Sunday, May 5, 2013

Finding the will to fail

A musician I met on a train once suggested I read "Art and Fear" and it just came up again, so I'll keep looking in the used bookstores, or perhaps the library.  I made something for a bake sale later today and missed going to church, so am reading "Drops Like Stars" by Rob Bell.  He talks about suffering (here it is again, kinda' what I was talking about in the post I think I ended up deleting) and how that bonds us and is the means for growth. I still maintain that we can grow from deep joyful experiences as well. (I'm kinda' tired of suffering.) But he also talks about perfection vs. failure. Which is kinda' my problem, I often feel like things have to be perfect (like being born fully formed out of the head of Zeus) and it paralyzes me into inaction. Where what would be the more useful, productive course would be to try and fail, and yet I am terrified of failing, so I make excuses not to start (exception being cooking). I think I was already timid, and then so beat down when I was wrong when I was younger that I became afraid of trying. And I know I'm not that person anymore. And I know I can have encouragement if I ask for it, or seek out experiences where the other people are secure enough in themselves to offer it to others without feeling threatened by someone else's success. And I'm grateful for "teachers" that have come into my life and said basically, "Yeah, make a fool of yourself. Overdo it. Fail. It's okay. It's how you learn." I digress. The idea is that by trying and failing and then using the failure as an opportunity to grow, even if only in small increments, progress, growth occurs.

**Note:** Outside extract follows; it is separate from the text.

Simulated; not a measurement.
{"formula": "CaPd4Zn2In", "space_group": "R-3m", "property": "Bader charges", "method": {"name": "r²SCAN, with Bader's analysis of the density", "program": "our DFT code", "known_error": "In our tests on over 100 crystals, our DFT code's and VASP's mean charges of an element differed by 0.01 e in the median, and by about 0.3 e at most, in perchlorates, where our DFT code's match a calculation with all the electrons."}, "notes": ["Sites are numbered by element in the order of the structure's list, and are given only where an element's atoms differ by 0.05 e or more.", "A Bader charge is not an oxidation state: in a salt it's usually smaller, and in an alloy it also counts how the atoms share the space.", "Our own script averages the atoms' charges, and gives any maximum of the density on a bond between two like atoms of a non-metal or metalloid to those atoms.", "Electrons between the atoms, as in an electride, count as an atom's unless the density has a maximum there."], "structure": {"cell": {"a": 4.527, "c": 22.292}, "sites": [["Ca", "3a", 0, 0, 0], ["Pd", "6c", 0, 0, 0.1289], ["Pd", "6c", 0, 0, 0.3813], ["Zn", "6c", 0, 0, 0.2519], ["In", "3b", 0, 0, 0.5]], "relaxed_in": "r²SCAN", "starting_structure": "a calculated one from the Alexandria database"}, "values": {"mean_charges_e": {"Ca": 1.32, "Pd": -0.65, "Zn": 0.29, "In": 0.69}, "charges_of_unlike_sites_e": {"Pd1": -0.57, "Pd2": -0.72}, "mean_basin_volumes_Å3": {"Ca": 11.4, "Pd": 19.4, "Zn": 13.8, "In": 15.2}}, "ground_state": {"method": "r²SCAN", "program": "our DFT code", "energy_above_hull_meV_per_atom": 110, "magnetic_order": "none"}, "run_times": {"this_property": ["Our DFT code, r²SCAN single point with Bader charges (8 atoms, 864 k-points): 40 s on 4 vCPUs (Intel Xeon)."]}}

Whereas if you think you need to be perfect from the get-go (and there is this pervasive myth and focus on that out in the background noise of the world) you don't learn anything.  How can you be perfect at something you have never done before (unless it's beginner's luck?) We really can't be. We see the bright moments (of others), but we rarely glimpse the hours of practice behind them, the sacrifices made to achieve them.  It's better just to start.  And make steps everyday, even if only centimeters forward.  Practice is committment.